Mountaineering term for the territory above 25,000 feet (about 7600m), due to the hostile conditions there. The name is well-earned: for example, as of May 2001, the number of people who died while climbing Mount Everest was 168, compared to about 1300 who successfully got to the top and back again.

The main reasons for this:

  1. Extreme cold, aggravated by strong winds - this is what actually kills people (well, except for avalanches and falling, which are just as much a threat as in lower regions).
  2. Rapidly and sometimes unpredictably changing weather conditions.
  3. Long distances back to the base camp.
  4. Overconfidence, ambition and group dynamics.
  5. Low oxygen levels causing altitude sickness, which in turn causes a) weakness and b) impairs judgement.
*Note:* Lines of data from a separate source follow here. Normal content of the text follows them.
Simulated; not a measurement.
{"material": "amorphous Ga₃₉Sn₃₂In₂₉ oxide", "nominal_atomic_percent": {"Ga": 14.66, "In": 10.9, "O": 62.41, "Sn": 12.03}, "how_its_cells_were_made": "The learned potential PET-MAD-S 1.6 cooled 6 melts of about 102 atoms (starting temperature 3300 to 3500 K) at 72 to 77 K/ps, with its pressure corrected to DFT's, to 45% of their starting temperature, and then to 300 K in a few ps. VASP, in r²SCAN+rVV10 without spin, then relaxed each glass's atoms and volume at 0 K. Springs kept the hot anions from pairing. So fast a quench leaves more disorder than a real glass has, and the composition may really crystallise or unmix.", "cell": "Number 5 of 6. One cell's values scatter about the glass's.", "atoms_in_the_cell": {"Ga": 15, "In": 11, "O": 65, "Sn": 13}, "structure": {"method": "A learned potential's quench, last relaxed in r²SCAN+rVV10 by our DFT code.", "cubic_cell_side_angstrom": 10.986, "positions_angstrom": {"Ga": [[7.75, 7.92, 1.75], [5.54, 6.08, 10.55], [2.26, 5.42, 0.43], [1.73, 0.01, 4.77], [2.8, 9.01, 0.38], [7.64, 4.04, 2.6], [8.4, 5.5, 7.33], [5.83, 7.06, 7.9], [3.66, 6.32, 5.81], [9.85, 8.1, 3.74], [0.81, 5.56, 3.54], [7.52, 2.05, 5.17], [1.31, 7.66, 9.07], [7.05, 10.02, 4.53], [2.25, 2.32, 0.05]], "In": [[3.64, 1.61, 2.79], [5.57, 3.72, 7.48], [10.0, 10.47, 5.81], [3.26, 9.3, 7.5], [9.03, 2.39, 8.13], [6.62, 2.8, 10.57], [6.58, 6.75, 4.48], [10.17, 2.76, 0.47], [10.08, 3.64, 5.27], [1.63, 1.23, 7.95], [4.64, 0.66, 5.74]], "O": [[1.23, 6.02, 8.09], [2.17, 5.21, 2.27], [7.38, 1.3, 8.56], [0.91, 1.88, 1.24], [0.88, 3.65, 4.18], [5.82, 2.38, 5.79], [4.38, 6.61, 4.14], [4.31, 7.59, 6.9], [8.24, 3.53, 4.28], [0.02, 0.33, 4.0], [9.57, 7.04, 7.09], [1.94, 5.97, 5.22], [2.48, 0.96, 9.84], [0.04, 2.26, 9.09], [2.85, 1.59, 4.95], [5.86, 8.72, 4.03], [9.2, 10.05, 7.71], [6.19, 7.44, 0.94], [9.46, 0.93, 1.32], [3.8, 3.56, 3.59], [3.99, 4.55, 6.28], [3.32, 8.17, 1.98], [0.14, 8.54, 4.98], [3.91, 2.07, 0.8], [8.67, 9.28, 4.77], [5.42, 5.4, 8.73], [1.37, 8.38, 7.32], [5.25, 7.68, 9.64], [7.11, 8.4, 7.63], [2.12, 3.98, 10.24], [10.62, 8.17, 9.74], [3.55, 0.37, 7.49], [10.08, 4.28, 7.34], [5.35, 10.24, 8.99], [4.13, 5.45, 0.65], [8.23, 6.25, 9.09], [10.69, 4.8, 10.43], [2.32, 10.87, 2.86], [0.89, 0.09, 6.46], [7.64, 3.81, 7.38], [6.79, 6.09, 6.4], [9.19, 1.7, 6.04], [9.0, 7.14, 0.6], [9.94, 9.26, 2.16], [6.9, 2.56, 1.77], [7.59, 0.69, 3.82], [1.58, 7.05, 10.98], [6.8, 4.85, 0.17], [8.61, 3.22, 10.11], [5.0, 2.55, 9.25], [8.27, 7.13, 3.31], [9.19, 4.33, 1.62], [7.84, 9.42, 9.93], [6.47, 10.71, 6.16], [7.11, 9.68, 1.65], [4.97, 0.19, 3.54], [4.3, 10.14, 0.44], [2.68, 8.85, 9.51], [1.7, 3.19, 7.15], [1.06, 9.67, 0.71], [6.38, 0.7, 0.07], [3.19, 9.77, 5.18], [0.08, 6.98, 2.59], [6.26, 5.19, 3.0], [10.39, 5.76, 4.87]], "Sn": [[8.92, 8.2, 8.65], [6.02, 9.17, 10.79], [8.75, 5.28, 10.79], [7.18, 10.42, 8.06], [10.86, 7.95, 0.82], [4.26, 5.28, 2.65], [4.49, 0.75, 10.05], [0.4, 6.98, 6.24], [0.23, 10.97, 2.05], [4.02, 9.36, 3.36], [7.51, 0.65, 1.79], [0.66, 4.22, 8.68], [2.54, 3.56, 5.31]]}}, "density": {"method": "The volume that VASP's r²SCAN+rVV10 gave after the learned potential's quench.", "known_error": "It was 4% from the measured density (root mean square) in 45 oxide glasses and dense films.", "g_per_cm3": 6.13}, "thermal_conductivity": {"method": "Calculated by the harmonic theory of Allen and Feldman, in r²SCAN+rVV10 without spin, by our plane-wave PAW DFT code. That relaxed the cell's atoms again at its volume, to 0.003 eV/Å, and found its force constants by perturbation theory, at 500 eV and Γ. They were interpolated to 4×4×4 wavevectors, with the long-ranged forces of the Born charges. A mode's diffusivity sums its couplings to the others by the heat flux, and we gave that sum's delta function a Gaussian's standard deviation of 1 meV, which is four spacings of the lower half of the modes. The modes have Bose–Einstein statistics, and the structure is frozen at every temperature. Anharmonicity, the long free paths of sound waves, any electrons' heat and a film's interfaces are left out.", "known_error": "It usually reads low, and it failed its check on films. For about 55 bulk oxide glasses at room temperature, it gave a median 0.8 of the measured value, and 0.65 to 1.1 for eight in ten. About a quarter of those were measured as diffusivities, which we multiplied by our own heat capacities. For 19 oxide and nitride films the median was 0.8 too, but that range was 0.5 to 1.6, and it predicted the changes between one laboratory's films no better than assuming none. In–Zn and In–Ga–Zn oxides read 0.45 to 0.75, and no oxide of Hf or Zr could be checked. Other temperatures are nearly unchecked, and the cold values can be much lower still, as Si₃N₄'s was at 100 K.", "at_300_k_w_per_m_k": 0.754, "along_x_y_and_z_at_300_k_w_per_m_k": [0.739, 0.731, 0.792], "by_temperature_w_per_m_k": {"100 K": 0.409, "150 K": 0.545, "200 K": 0.64, "250 K": 0.707, "300 K": 0.754, "400 K": 0.813, "500 K": 0.845, "600 K": 0.864}}, "dielectric_response": {"method": "Perturbation theory in r²SCAN+rVV10 by our DFT code, on a shifted 2×2×2 mesh, with the ions' part from the harmonic modes at Γ. One soft mode can dominate that part in a cell.", "known_error": "These weren't themselves checked against measurements. In 356 oxide cells both constants were a median 2% above those of a method in VASP, whose static constant erred by about 25% against measured oxides. That one was 1.6 to 1.8 times too high for five of nine films with much La or Zr, and only 0.4 to 0.6 of the four highest measured constants, those of Nb₂O₅, SrTa₂O₆, LaLuO₃ and a bismuth borate.", "electronic_dielectric_constant": 4.02, "static_dielectric_constant": 12.4, "mean_born_charges_e": {"Ga": 2.99, "In": 3.27, "O": -2.04, "Sn": 4.0}}, "run_times": ["r²SCAN+rVV10 relaxation, perturbation theory with a field and Allen–Feldman sums in our DFT code (104 atoms): 814 s on 16 vCPUs (AMD EPYC)."]}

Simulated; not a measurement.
{"formula": "CuAuAl2Te4", "space_group": "I-4", "property": "infrared spectrum", "method": {"name": "r²SCAN+rVV10, from the harmonic vibrations at Γ and the Born charges, with the response to a field in r²SCAN", "program": "dft", "known_error": "In our tests of r²SCAN on 200 measured infrared and Raman lines of 41 crystals, half of the frequencies were within 1.6% and nine in ten within 7%, soft ones worst, but no intensity was compared with a measurement."}, "notes": ["By symmetry, the optical modes are 3A, seen in Raman spectra alone; and 6B + 6E, seen in both Raman and infrared spectra.", "Only a few kinds of bond are examined in naming a mode's motion, so it may also stretch others.", "The lines are at their harmonic, transverse frequencies. Stability away from Γ wasn't calculated. Intensities are areas, averaged over directions and for a mole of the formula as it's written. A relative one has the largest as 100, and is null where symmetry forbids the line. Brackets give the direction of the field that is absorbed. Only the main shares of the kinetic energy are given.", "The values leave out spin–orbit coupling.", "The remaining notes are on the crystal's structure and ground state.", "r²SCAN+rVV10 puts Cu's and Ag's filled d levels too high, so such a compound's gap is typically 0.6 to 1.1 eV too narrow, and can close.", "With spin–orbit coupling a gap in r²SCAN+rVV10 is usually too narrow, so it needn't be nearer the real one than the gap without."], "structure": {"cell": {"a": 6.12, "c": 12.072}, "sites": [["Cu", "2a", 0, 0, 0], ["Au", "2c", 0, 0.5, 0.25], ["Al", "2b", 0, 0, 0.5], ["Al", "2d", 0, 0.5, 0.75], ["Te", "8g", 0.2388, 0.2521, 0.88]], "relaxed_in": "r²SCAN+rVV10", "starting_structure": "a calculated one from the Open Quantum Materials Database"}, "values": {"infrared_active_lines": 12, "strongest_line_cm-1": 313, "its_intensity_km_per_mol": 742, "total_intensity_km_per_mol": 1662, "highest_polar_longitudinal_frequency_cm-1": 329, "lines": [{"frequency_cm-1": 34, "symmetry": "E (⊥ c)", "relative_intensity": 0, "raman_active": true, "kinetic_energy": "Au 48%, Te 38%"}, {"frequency_cm-1": 48, "symmetry": "B (∥ c)", "relative_intensity": 0, "raman_active": true, "kinetic_energy": "Au 57%, Te 35%"}, {"frequency_cm-1": 77, "symmetry": "B (∥ c)", "relative_intensity": 0, "raman_active": true, "kinetic_energy": "Te 55%, Cu 35%"}, {"frequency_cm-1": 79, "symmetry": "E (⊥ c)", "relative_intensity": 0, "raman_active": true, "kinetic_energy": "Te 71%"}, {"frequency_cm-1": 120, "symmetry": "E (⊥ c)", "relative_intensity": 4, "raman_active": true, "kinetic_energy": "Te 61%, Au 24%"}, {"frequency_cm-1": 136, "symmetry": "A", "relative_intensity": null, "raman_active": true, "kinetic_energy": "Te 100%"}, {"frequency_cm-1": 136, "symmetry": "B (∥ c)", "relative_intensity": 2, "raman_active": true, "kinetic_energy": "Te 78%, Au 17%"}, {"frequency_cm-1": 141, "symmetry": "A", "relative_intensity": null, "raman_active": true, "kinetic_energy": "Te 100%"}, {"frequency_cm-1": 150, "symmetry": "A", "relative_intensity": null, "raman_active": true, "kinetic_energy": "Te 100%"}, {"frequency_cm-1": 162, "symmetry": "E (⊥ c)", "relative_intensity": 4, "raman_active": true, "kinetic_energy": "Cu 55%, Te 43%", "motion": "stretches Cu–Te"}, {"frequency_cm-1": 163, "symmetry": "B (∥ c)", "relative_intensity": 3, "raman_active": true, "kinetic_energy": "Cu 55%, Te 44%", "motion": "stretches Cu–Te"}, {"frequency_cm-1": 286, "symmetry": "B (∥ c)", "relative_intensity": 65, "raman_active": true, "kinetic_energy": "Al 82%, Te 18%", "motion": "stretches Al–Te"}, {"frequency_cm-1": 293, "symmetry": "E (⊥ c)", "relative_intensity": 36, "raman_active": true, "kinetic_energy": "Al 84%, Te 16%", "motion": "stretches Al–Te"}, {"frequency_cm-1": 313, "symmetry": "E (⊥ c)", "relative_intensity": 100, "raman_active": true, "kinetic_energy": "Al 91%", "motion": "stretches Al–Te"}, {"frequency_cm-1": 325, "symmetry": "B (∥ c)", "relative_intensity": 9, "raman_active": true, "kinetic_energy": "Al 91%", "motion": "stretches Al–Te"}]}, "ground_state": {"method": "r²SCAN+rVV10", "program": "dft", "energy_above_hull_meV_per_atom": 24, "magnetic_order": "none"}, "notes_on_the_results": {"notes": ["The Born charges, as means over directions and each element's atoms, are 0.85 for Cu, 1.28 for Au, 2.44 for Al and −1.75 for Te. A line's dipole needn't follow from the mean Born charges, since their principal values run from −2.44 to −1.18 for Te."]}, "run_times": {"this_property": ["r²SCAN+rVV10 finite-difference Γ-point phonons with their ground state (8 atoms, 5×5×5 k-mesh): 55 s on 16 vCPUs (AMD EPYC).", "r²SCAN DFPT permittivity and Born charges with their ground state (8 atoms, 5×5×5 k-mesh, 7×7×7 k-mesh for the density and further k-points of its own for the field's response): 60 s on 16 vCPUs (AMD EPYC).", "Together these used 31 vCPU-minutes."]}}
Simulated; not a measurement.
{"formula": "CaAuGaAl", "space_group": "C2/m", "property": "relaxed structure and formation energy", "method": {"name": "r²SCAN", "program": "our DFT code", "known_error": "On alloys and other crystals with few anions or none in our tests, it missed measured formation enthalpies by 0.05 eV per atom and volumes by 1.5% on average. Its competing phases and elements may have used any of our builds. Put on one zero, their energies agreed within 0.13 meV per atom in nine of ten, but about one magnetic run in fifty ended in another state."}, "notes": ["A learned potential took the relaxation's first steps, and DFT finished it. No distortion of lower symmetry was looked for, except any that an order of spins or orbitals brings, so the crystal may be unstable against one.", "The values with spin–orbit coupling rest on a further run, with no atom moved. All the others leave it out. In our tests on six compounds, our DFT code and VASP differed by 0.01 eV per atom on average in the coupling's effect on the formation energy.", "The hull is built from a list of measured and predicted phases of these elements, in the same method. Most of those were relaxed by a learned potential and then loosely by DFT, which in a few left the potential's cell as it was.", "In our tests the cohesive energies of 22 transition metals missed by 0.4 eV per atom on average, and a compound carries its elements' errors in proportion.", "The states at the Fermi level are averaged over about 0.1 eV.", "The formation energy is relative to fcc Ca, fcc Au, α-Ga and fcc Al.", "Our list of phases has no other structure of this formula, so none was compared."], "values": {"formation_energy_eV_per_atom": -0.63, "energy_above_hull_meV_per_atom": 47, "cohesive_energy_eV_per_atom": 3.61, "band_gap_eV": 0.0, "states_at_fermi_level_per_eV_per_atom": 0.27, "unenhanced_sommerfeld_coefficient_mJ_per_K2_per_mol_of_atoms": 0.63, "density_g_per_cm3": 7.03, "volume_Å3_per_atom": 19.72, "magnetic_order": "none", "formation_energy_with_spin_orbit_eV_per_atom": -0.651, "band_gap_with_spin_orbit_eV": 0.0, "states_at_fermi_level_with_spin_orbit_per_eV_per_atom": 0.28, "dimensions_of_bonding": 3, "is_polar": false, "nearest_neighbours_Å": {"Au–Al": 2.63, "Ga–Al": 2.67, "Ca–Au": 2.98}, "neighbours": {"Ca": "3 Au (1 at 2.98 and 2 at 3.11 Å), 5 Ga (2 at 3.05, 1 at 3.26 and 2 at 3.35 Å), 5 Al (2 at 3.17, 1 at 3.25 and 2 at 3.43 Å) and 1 Ca at 3.75 Å [1 more Au at 3.63 Å]", "Au": "3 Al (1 at 2.63 and 2 at 2.69 Å), 3 Ga (2 at 2.71 and 1 at 2.73 Å) and 3 Ca (1 at 2.98 and 2 at 3.11 Å)", "Ga": "1 Al at 2.67 Å, 3 Au (2 at 2.71 and 1 at 2.73 Å), 1 Ga at 2.74 Å and 5 Ca (2 at 3.05, 1 at 3.26 and 2 at 3.35 Å)", "Al": "3 Au (1 at 2.63 and 2 at 2.69 Å), 1 Ga at 2.67 Å, 3 Al (1 at 2.95 and 2 at 3.30 Å) and 5 Ca (2 at 3.17, 1 at 3.25 and 2 at 3.43 Å)"}, "lowest_mixture_of_other_formulas": [{"formula": "CaAuGaAl2", "space_group": "I4mm", "share_of_atoms": 0.625, "formation_energy_eV_per_atom": -0.617, "structure_is_from": "OQMD"}, {"formula": "CaAuGa", "space_group": "Imm2", "share_of_atoms": 0.375, "formation_energy_eV_per_atom": -0.776, "structure_is_by_analogy": true}], "energy_above_that_mixture_meV_per_atom": 47}, "structure": {"cell": {"a": 10.333, "b": 4.425, "c": 6.902, "beta": 90.87}, "sites": [["Ca", "4i", 0.0802, 0, 0.2585], ["Au", "4i", 0.2081, 0, 0.7508], ["Ga", "4i", 0.3721, 0, 0.4444], ["Al", "4i", 0.363, 0, 0.0575]], "relaxed_in": "r²SCAN", "before_relaxation": {"source": "a calculated one from the Open Quantum Materials Database", "space_group": "C2/m", "cell": {"a": 10.4, "b": 4.464, "c": 6.952, "beta": 90.61}, "sites": [["Ca", "4i", 0.08, 0, 0.2559], ["Au", "4i", 0.2088, 0, 0.7537], ["Ga", "4i", 0.3717, 0, 0.4461], ["Al", "4i", 0.3655, 0, 0.0577]]}}, "notes_on_the_results": {"notes": ["The CaAuGa in the mixture lies 7 meV per atom below a measured form, which is in space group Pnma (COD 1510615).", "No moments survive from a start with parallel spins."]}, "run_times": {"relaxation_and_ground_state": ["The learned potential PET-MAD, first guess at the structure, which DFT may not use (8 atoms): 12 s on 4 vCPUs (AMD EPYC).", "Our DFT code, r²SCAN single point, 3 runs (8 atoms): from 11 s (225 k-points, light settings) to 18 s (225 k-points, spin-polarised, light settings) on 4 vCPUs (AMD EPYC), summing to 41 s.", "Our DFT code, r²SCAN single point (8 atoms, 576 k-points): 11 s on 16 vCPUs (AMD EPYC).", "Our DFT code, r²SCAN relaxation, 2 runs (8 atoms): 9 s (240 k-points, 6 steps) and 16 s (576 k-points, 5 steps) on 16 vCPUs.", "Our DFT code, r²SCAN single point with band energies (8 atoms, 288 k-points, bands at 396 k-points): 9 s on 16 vCPUs (AMD EPYC).", "Our DFT code, r²SCAN single point with density of states (8 atoms, 144 k-points, 1,152-point k-mesh for the density of states): 10 s on 16 vCPUs (AMD EPYC).", "Our DFT code, r²SCAN+SOC single point with density of states (8 atoms, 144 k-points, 1,152-point k-mesh for the density of states): 34 s on 16 vCPUs (AMD EPYC).", "Together these used 27 vCPU-minutes."]}}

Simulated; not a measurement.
{"formula": "SrAg2Sb2", "space_group": "P4/nmm", "property": "orbital make-up of the electronic states", "method": {"name": "r²SCAN+rVV10, with Löwdin's projections of the states", "program": "our DFT code", "known_error": "In our tests on 61 crystals, our DFT code and VASP agreed within 0.05 eV on a centre and 1 point on a share nine times in ten, but another choice of orbitals often changes a share by 10 to 60% of itself, and typically moves a centre by 0.1 eV, or by 0.3 for an early metal's d and 0.7 for a metal's p."}, "notes": ["Our DFT code projects the states on free atoms' orbitals, made orthogonal by Löwdin's method, and our own script averages over energy, so counts and shares are approximate.", "A shell's centre is the mean energy of the middle 80% of its filled states, over all its element's atoms, and its marks are the means around their 10% and 90% points. Its count includes its share of the bonds, so a formally empty shell has one too.", "Energies are from the Fermi level, and states are counted down to −12 eV, or −17 for Sb 5s and Sb 5p. A shell may have gaps between its marks, so its centre is a mean and needn't be a level. Weight in a distant band can pull a mark far out, and the centre too.", "Densities of states are of both spins, and are converged to about 5%, except beside narrow peaks and in dips. Those at the Fermi level are averaged over about 0.1 eV, so beside a steep edge they take in its tail.", "The rest of the states lies in shells that aren't named, such as most elements' outer s, or in no orbital, as between the atoms. Most metals' empty p shells aren't projected on, so their neighbours' counts and shares take in part of that weight.", "The empty d shell of Sr is projected on for the shares, and not for the counts.", "The d shell of Sr is wide enough to take in part of the neighbours' states, so its weight at the Fermi level can be too high.", "These states are calculated without spin–orbit coupling, which would split Sb 5p."], "values": {"filled_shells": {"Ag 4d": {"electrons_per_atom": 9.8, "centre_eV": -5.11, "lower_mark_eV": -5.9, "upper_mark_eV": -3.8}, "Sb 5s": {"electrons_per_atom": 1.8, "centre_eV": -9.46, "lower_mark_eV": -11.1, "upper_mark_eV": -3.7}, "Sb 5p": {"electrons_per_atom": 4.1, "centre_eV": -2.92, "lower_mark_eV": -5.9, "upper_mark_eV": -0.7}}, "states_at_the_fermi_level_per_eV_per_atom": 0.25, "mean_states_per_eV_per_atom_in_ranges_from_the_fermi_level": {"−1.5 to 0 eV": 0.41, "−0.3 to 0 eV": 0.28, "0 to 0.3 eV": 0.22, "0 to 1.5 eV": 0.15}, "shares_at_the_fermi_level_percent": {"Sb 5p": 67, "Sr 4d": 12, "Ag 4d": 11, "Sb 5s": 5, "the rest": 6}, "states_at_the_fermi_level_per_eV_per_atom_of_its_element": {"Sr 4d": 0.15, "Ag 4d": 0.069, "Sb 5s": 0.032, "Sb 5p": 0.42}}, "structure": {"origin_choice": 2, "cell": {"a": 4.647, "c": 11.916}, "sites": [["Sr", "2c", 0.25, 0.25, 0.2371], ["Ag", "2a", 0.75, 0.25, 0], ["Ag", "2c", 0.25, 0.25, 0.6399], ["Sb", "2b", 0.75, 0.25, 0.5], ["Sb", "2c", 0.25, 0.25, 0.8638]], "relaxed_in": "r²SCAN+rVV10", "starting_structure": "a calculated one from the Open Quantum Materials Database"}, "ground_state": {"method": "r²SCAN+rVV10", "program": "our DFT code", "energy_above_hull_meV_per_atom": 31, "magnetic_order": "none"}, "notes_on_the_results": {"notes": ["Within 1.5 eV of the Fermi level the density of states, per eV and atom and averaged over about 0.1 eV, is highest (0.61) at the lower end of that range. Within 1.5 eV of the Fermi level it is lowest (0.091) at +0.85 eV.", "The remaining notes are on the crystal's structure and ground state.", "The crystal's relaxation began in space group P2_1/m with 10 atoms in the primitive cell, and ended within 0.03 Å of the higher symmetry of space group P4/nmm."]}, "run_times": {"this_property": ["Our DFT code, r²SCAN+rVV10 single point with density of states, 2 runs (10 atoms, 192 k-points, 1,176-point k-mesh for the density of states): 40 to 42 s each on 16 vCPUs (AMD EPYC).", "Of these, the runs added for the analysis of the shells (methods run: r²SCAN+rVV10) used 11 vCPU-minutes.", "Of these, the runs added for the analysis of the Fermi level (methods run: r²SCAN+rVV10) used 11 vCPU-minutes.", "A calculation may also rest on runs that weren't added for it."]}}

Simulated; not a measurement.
{"formula": "CsYCoBr6", "space_group": "C2", "property": "effective masses", "method": {"name": "r²SCAN+U+rVV10 without spin–orbit coupling or phonons, as the bare bands' conductivity masses, averaged over each edge's carriers at 300 K", "program": "The DFT code and BoltzTraP2 26.3.1"}, "notes": ["A carrier's mass is the harmonic mean over directions.", "The distance to the next band is the least at one k-point, among the states within 0.1 eV of the edge.", "A density-of-states mass is that of one band with both spins which would hold as many carriers.", "The moments are held in their order, which a real crystal may have lost at 300 K. Another order, even of nearly the same energy, can halve or double a heavy mass.", "Values are capped at 50 mₑ. A heavier mass is only rough, and the interpolation's noise can make it far too light.", "These masses can depend strongly on the U, and with the same U two codes differed by a quarter in one of our tests. Real carriers in such a crystal may hop as small polarons, which are left out.", "Coordinates of k are in the reciprocal axes of the conventional cell.", "The remaining notes are on the crystal's structure and ground state.", "The crystal's structure is within 0.1 Å of space group P312.", "In our tests on five chlorides and bromides, the gap in r²SCAN with a U was up to 1.5 eV too narrow.", "r²SCAN+U+rVV10 can choose the wrong magnetic order, or give one to a crystal that really has none.", "With a U, an order of the d orbitals can distort a crystal far more than it really does."], "caution": "Some of these results are doubtful; see the notes after them.", "values": {"electron_mass_mₑ": 36, "electron_masses_by_direction_mₑ": {"along b": 22, "at 2° from a": 29, "at 2° from the normal to the ab plane": "over 50"}, "electron_density_of_states_mass_mₑ": 9.2, "effective_density_of_conduction_states_at_300_K_per_cm3": 7e+20, "conduction_bottom_at": "zone-boundary point k = (0, 1, 0)", "distance_to_the_next_conduction_band_of_its_spin_eV": 0.44, "distance_to_the_conduction_bottom_of_the_other_spin_eV": 1.35, "hole_mass_mₑ": 5.1, "hole_masses_by_direction_mₑ": {"along b": 3.7, "along a": 3.9, "along c": 18}, "hole_density_of_states_mass_mₑ": 4.5, "effective_density_of_valence_states_at_300_K_per_cm3": 2.4e+20, "valence_top_at": "Γ", "distance_to_the_next_valence_band_of_its_spin_eV": 0.01, "distance_to_the_valence_top_of_the_other_spin_eV": 0.12}, "structure": {"cell": {"a": 6.926, "b": 12.06, "c": 8.101, "beta": 90.01}, "sites": [["Cs", "2a", 0, 0, 0], ["Y", "2b", 0, 0.6662, 0.5], ["Co", "2b", 0, 0.3335, 0.5], ["Br", "4c", 0.1299, 0.4906, 0.3059], ["Br", "4c", 0.1666, 0.1867, 0.3093], ["Br", "4c", 0.1956, 0.8222, 0.3085]], "relaxed_in": "r²SCAN+U+rVV10 (U = 2.3 eV on Co)", "starting_structure": "a calculated one from the Alexandria database"}, "ground_state": {"method": "r²SCAN+U+rVV10", "program": "dft", "energy_above_hull_meV_per_atom": 56, "magnetic_order": "ferromagnetic", "kind_of_order_is_decided_in_this_method": false}, "notes_on_the_results": {"notes": ["Electrons, whose edge lies at the zone-boundary point k = (0, 1, 0): 22.1 mₑ along b, 28.6 at 2° from a and 480 at 2° from the normal to the ab plane, with a harmonic mean of 36.5. Their density-of-states mass, that of one band with both spins which would hold as many carriers as all their valleys do, is 9.17 mₑ. At the edge's own wavevector, the next band of its spin lies 0.59 eV higher. Among the states within 0.1 eV of the edge, that vertical distance falls to about 0.44 eV. The other spin's edge lies about 1.35 eV higher.", "The remaining notes are on the crystal's structure and ground state.", "The crystal's relaxation began in space group P312 with 9 atoms in the primitive cell, and didn't keep that symmetry.", "The magnetic order is undecided, since the lowest states are too close to rank with confidence.", "The gap depends on the order: in r²SCAN+U+rVV10 and on the same k-points, another state, with opposed spins and no net moment, has a gap that is 0.07 eV wider."], "on_the_method": {"known_error": "We have no test on magnets or on bands as narrow as its electrons' and holes', whose masses depend strongly on the functional and the U, and whose real carriers often hop as small polarons."}}, "run_times": {"this_property": ["r²SCAN+U+rVV10 single point with band energies, 6 runs (9 atoms, 180 k-points, spin-polarised): from 33 s (bands at 1 k-point) to 75 s (bands at 320 k-points) on 16 vCPUs (Intel Xeon), summing to 5.6 min.", "BoltzTraP2, band interpolation and Boltzmann transport (9 atoms, 10 bands, 566 irreducible k-points): 5 s on 4 vCPUs (AMD EPYC).", "Together these used 90 vCPU-minutes."]}}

  6. Impossibility of external help
Because of point 1 above, you can basically only survive up there when the weather is good. If it turns bad and you don't get back to the base camp in time, you die. So the general idea is to wait in the camp until there are stable, good conditions, then go up to the summit and back to the safety of the camp as quickly as possible. But due to point 2, the "stable" conditions often aren't, due to point 3, you have to turn back at the first signs of a weather change, which some people due to points 4 and 5b don't, or which turns out not to have been early enough due to point 5a. The book Into Thin Air documents a particulary bad case.